Jump to navigation Jump to search
|This page is obsolete. It is kept for historical interest only. It may document extensions or features that are obsolete and/or no longer supported. Do not rely on the information here being up-to-date.|
This page is archived! Find up-to-date documentation at https://wikitech.wikimedia.org/wiki/Analytics
Plan to collect session level metrics for regular, beta, alpha mobile site
Next steps for the data collection phase
- Start storing cookies so we can identify the alpha and beta site, this means we need to make a change to the logging format of the varnish server. This would also be the first time that we start storing cookies on the server-side so we will need to loop Legal in and get clearance. I have started a conversation with Legal already.
- We need to migrate from the space as field delimiter to the tab character as delimiter so we will have a consistent number of fields per log line (another change to the logging format of varnish). If the number of fields per logline is variable then that significantly complicates our lives during the analysis phase (this is the current situation). We have the patchsets ready and are aiming to deploy on February 1st. This will require support from Ops.
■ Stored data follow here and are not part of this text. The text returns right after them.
First-principles data

[LC-ωPBE-D3(BJ)/SMD//B3LYP-D4] aqueous cleavage of the Sb-O bond of Sb(OH)2-OSb(OH)2 (a cluster model of the native oxide of a III-V compound of Sb) by H3PO4, 3 additional explicit water molecules, 1 M etchant, associative mechanism (remark: this method missed its lab check; the change with temperature is unreliable): log10 of the Eyring rate constant per bond (s⁻¹) at 80 °C and 1 M etchant = 8.2, log10 of the Eyring rate constant per bond (s⁻¹) at 160 °C and 1 M etchant = 6.8
[PBE0-D3(BJ)/SMD//B3LYP-D4] aqueous Ga(OH)2(H2O)-PH2 + H3PO4 reaction (Ga–P cleavage, GaP cluster model), with 3 extra explicit water molecules and 1 M etchant, route where the new group first attaches to the metal (remark: this method missed its lab check; the change with temperature is unreliable; the metal has fewer neighbors than in many solids, so may react far more easily than its film; the metal may hold too few waters; ωB97M-V's barriers on metals are below measured ones): log10 of the Eyring rate constant per bond (s⁻¹) at 80 °C and 1 M etchant = 3.9, log10 of the Eyring rate constant per bond (s⁻¹) at 160 °C and 1 M etchant = 5.4
[r2SCAN-D4/SMD//B3LYP-D4] HF2⁻-mediated Si–Ge bond scission in the SiGe model cluster SiH3-GeH3 in water, 3 additional explicit water molecules, 1 M etchant, associative mechanism (remark: this method missed its lab check; the change with temperature is unreliable; ωB97M-V's barriers for Ge and SiGe are far above those from measured etch rates): log10 of the Eyring rate constant per bond (s⁻¹) at 80 °C and 1 M etchant = 0.9
[ωB97M-V/C-PCM//B3LYP-D4] Si-O bond breaking by HF2⁻ in the water-solvated Si(CH3)2(OH)-OSi(OH)3 cluster model of a low-permittivity organosilicate, direct reaction in 1 M etchant without forming an adduct, 3 extra explicit solvent waters (remark: this method missed its lab check; the change with temperature is unreliable; a lower path may exist): log10 of the Eyring rate constant per bond (s⁻¹) at 80 °C and 1 M etchant = -0.8
[r2SCAN-D4/SMD//B3LYP-D4] oxidation of the Si–Si bond in the silicon cluster model SiH2(OH)-SiH3 by HO2⁻ in aqueous solution, 3 additional explicit water molecules, 1 M etchant, stepwise oxidation (remark: this method missed its lab check; the change with temperature is unreliable): log10 of the Eyring rate constant per bond (s⁻¹) at 80 °C and 1 M etchant = 8.3
[ωB97M-V/C-PCM//B3LYP-D4] aqueous cleavage of the Zn-O bond of Zn(OH)(H2O)2-OSn(OH)3 (a cluster model of an oxide of In, Ga, Zn or Sn, such as IGZO or ITO) by F⁻, with 3 extra explicit water molecules and 1 M etchant, route where the new group first attaches to the metal (remark: this method missed its lab check; the change with temperature is unreliable; the metal has fewer neighbors than in many solids, so may react far more easily than its film; the metal may hold too few waters; ωB97M-V's barriers on metals are below measured ones; forms with a further bridge, which can be much lower, were left out): log10 of the Eyring rate constant per bond (s⁻¹) at 80 °C and 1 M etchant = 6.5
[r2SCAN-D4/SMD//B3LYP-D4] the aqueous cleavage of the Sc-N bond of Sc(OH)2(H2O)-NHSc(OH)2(H2O) (a cluster model of ScN) by HF2⁻, 3 further explicit waters, etchant at 1 mol/L, a path on which the metal first binds the new group (remark: this method missed its lab check; the change with temperature is unreliable; the metal has fewer neighbors than in many solids, so may react far more easily than its film; the metal may hold too few waters; ωB97M-V's barriers on metals are below measured ones; forms with a further bridge, which can be much lower, were left out): log10 of the Eyring rate constant per bond (s⁻¹) at 80 °C and 1 M etchant = 6.5
[r2SCAN-D4/SMD//B3LYP-D4] aqueous Si(OSiH3)2(OH)-OSiH3 + NH3 reaction (Si–O cleavage, SiO2 cluster model), 3 additional explicit water molecules, 1 M etchant, associative mechanism (remark: this method missed its lab check; the change with temperature is unreliable): log10 of the Eyring rate constant per bond (s⁻¹) at 80 °C and 1 M etchant = -4.2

{"formula": "Ba4 Ir1 Pt1", "sg": "R-3m, no. 166", "xc": "r2SCAN", "shear modulus G [GPa]": 6, "Young's modulus of elasticity [GPa]": 16}
{"formula": "Cr3BeN", "sg": "Cmcm", "xc": "r2SCAN", "shear modulus G [GPa]": 119, "Young's modulus of elasticity [GPa]": 270}
{"formula": "Ir3 Li1 O8", "sg": "C2/m, no. 12", "xc": "r2SCAN", "shear modulus G [GPa]": 91, "Young's modulus of elasticity [GPa]": 235}
{"formula": "boron oxyfluoride", "sg": "Pca2₁, no. 29", "xc": "r2SCAN", "shear modulus G [GPa]": 36, "Young's modulus of elasticity [GPa]": 81}
{"formula": "Mg1 Nb6 O16", "sg": "P1, no. 1", "xc": "r2SCAN", "shear modulus G [GPa]": 71, "Young's modulus of elasticity [GPa]": 187}
{"formula": "As1 Pt5 Se3", "sg": "Pc, no. 7", "xc": "r2SCAN", "shear modulus G [GPa]": 52, "Young's modulus of elasticity [GPa]": 139}
{"formula": "Be5 Pd1", "sg": "F-43m, no. 216", "xc": "r2SCAN", "shear modulus G [GPa]": 142, "Young's modulus of elasticity [GPa]": 325}
{"formula": "Al9 Co2 Sr1", "sg": "P6/mmm, no. 191", "xc": "r2SCAN", "shear modulus G [GPa]": 68, "Young's modulus of elasticity [GPa]": 163}
{"formula": "Tc1 Ti3 Zn1", "sg": "I4mm, no. 107", "xc": "r2SCAN", "shear modulus G [GPa]": 61.6, "Young's modulus of elasticity [GPa]": 162}
{"formula": "Co1 Te3", "sg": "Pnnm, no. 58", "xc": "r2SCAN+rVV10", "shear modulus G [GPa]": 41, "Young's modulus of elasticity [GPa]": 102}
{"formula": "Au1 Mn3 Te4 Tl1", "sg": "Ima2, no. 46", "xc": "r2SCAN+rVV10", "shear modulus G [GPa]": 8, "Young's modulus of elasticity [GPa]": 21}
{"formula": "Ag2 Ca1 Na1", "sg": "Fm-3m, no. 225", "xc": "r2SCAN", "shear modulus G [GPa]": 13.2, "Young's modulus of elasticity [GPa]": 35.3}
{"formula": "C1 Dy8 P6", "sg": "Fm-3m, no. 225", "xc": "r2SCAN", "shear modulus G [GPa]": 60, "Young's modulus of elasticity [GPa]": 146}
{"formula": "Dy4 Hf1 Mo3 O14", "sg": "R-3, no. 148", "xc": "r2SCAN+U", "shear modulus G [GPa]": 95, "Young's modulus of elasticity [GPa]": 246}
{"formula": "Ca1 Mg1 O4 Zn2", "sg": "Pmn2₁, no. 31", "xc": "r2SCAN", "shear modulus G [GPa]": 33, "Young's modulus of elasticity [GPa]": 92}
{"formula": "As1 Cs1 Ga1 Sb3", "sg": "Pnma, no. 62", "xc": "r2SCAN+rVV10", "shear modulus G [GPa]": 20, "Young's modulus of elasticity [GPa]": 48}
{"formula": "K2LiSbSe2S2", "sg": "Fmm2", "xc": "r2SCAN+rVV10", "shear modulus G [GPa]": 14.7, "Young's modulus of elasticity [GPa]": 36.3}
{"formula": "Br1 O1 P1", "sg": "P2₁2₁2₁, no. 19", "xc": "r2SCAN+rVV10", "shear modulus G [GPa]": 8, "Young's modulus of elasticity [GPa]": 19}
{"formula": "trisodium phosphate", "sg": "I-42m, no. 121", "xc": "r2SCAN", "shear modulus G [GPa]": 24, "Young's modulus of elasticity [GPa]": 63}
{"formula": "Al3 Sb4", "sg": "R3m, no. 160", "xc": "r2SCAN+rVV10", "shear modulus G [GPa]": 31, "Young's modulus of elasticity [GPa]": 78}
{"formula": "yttrium monotelluride", "sg": "P6₃/mmc, no. 194", "xc": "r2SCAN+rVV10", "shear modulus G [GPa]": 34, "Young's modulus of elasticity [GPa]": 86}
{"formula": "Mg1 N3 Zr2", "sg": "Pnma, no. 62", "xc": "r2SCAN", "shear modulus G [GPa]": 168, "Young's modulus of elasticity [GPa]": 405}
{"formula": "LiCaMg4Pd", "sg": "Cmcm", "xc": "PBEsol", "shear modulus G [GPa]": 18, "Young's modulus of elasticity [GPa]": 46}
{"formula": "Hf2NiPdGe2", "sg": "P-4m2", "xc": "r2SCAN", "shear modulus G [GPa]": 75, "Young's modulus of elasticity [GPa]": 192}
{"formula": "Ba2 Bi2 Ca1", "sg": "I-42d, no. 122", "xc": "r2SCAN+rVV10", "shear modulus G [GPa]": 15, "Young's modulus of elasticity [GPa]": 37}
{"formula": "Li2Si2O5", "sg": "P21/c", "xc": "r2SCAN", "shear modulus G [GPa]": 43, "Young's modulus of elasticity [GPa]": 102, "experiment": "Li2Si2O5 (amorphous): shear modulus 30 GPa, Young's modulus 81.1 GPa"}
{"formula": "Be2SiO4", "sg": "I-42d", "xc": "r2SCAN", "shear modulus G [GPa]": 128, "Young's modulus of elasticity [GPa]": 317, "experiment": "Be2SiO4 (R-3): shear modulus 98.9 GPa (isotropic average of measured elastic constants)"}
{"formula": "AlVO4", "sg": "Cmm2", "xc": "r2SCAN", "shear modulus G [GPa]": 116, "Young's modulus of elasticity [GPa]": 293}
{"formula": "Ru5 Si3", "sg": "Pbam, no. 55", "xc": "r2SCAN", "shear modulus G [GPa]": 123, "Young's modulus of elasticity [GPa]": 320}
{"formula": "As4 Os1", "sg": "P2₁/c, no. 14", "xc": "r2SCAN+rVV10", "shear modulus G [GPa]": 86, "Young's modulus of elasticity [GPa]": 212}
{"formula": "Al2 As3 Ga1 Si2", "sg": "R3m, no. 160", "xc": "r2SCAN+rVV10", "shear modulus G [GPa]": 50, "Young's modulus of elasticity [GPa]": 124}
{"formula": "Al2 Li1 N4 Nb1", "sg": "P2₁, no. 4", "xc": "r2SCAN", "shear modulus G [GPa]": 76, "Young's modulus of elasticity [GPa]": 193}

We alo will need to patch some parts of our legacy infrastructure (webstatscollector) and update the udp2log filters.
- Fix 'not reading fast enough from incoming socket' for mobile traffic when storing data in Kraken. By not being able to read fast enough, we are dropping loglines and hence we have incomplete webtraffic data. Our current proposal to fix this is to make the mobile varnish servers send traffic to a separate udp2log instance; this would significantly reduce the traffic we need to consume. Instead of consuming traffic from all cache servers and filter for mobile, we listen to a separate port with only mobile traffic. This challenge is the one big unknown that can cause delays. The fallback strategy would be to use sampled mobile log data but that would mean we cannot do analysis per session, we would have to settle with raw counts per day.
- Append deduplication identifier in querystring to prevent double counting pageview requests. Brion already kicked off a discussion on a separate thread about different ways of implementing this. Hopefully the mobile team can quickly reach consensus on the solution and implement this.
Next steps for the analysis phase
- Debianize dClass for device detection
- Write Pig dClass function
- Write Pig Sessionize function
- Write Oozie job to automatically schedule conducting the analysis on a recurring basis (hourly / daily / weekly / etc).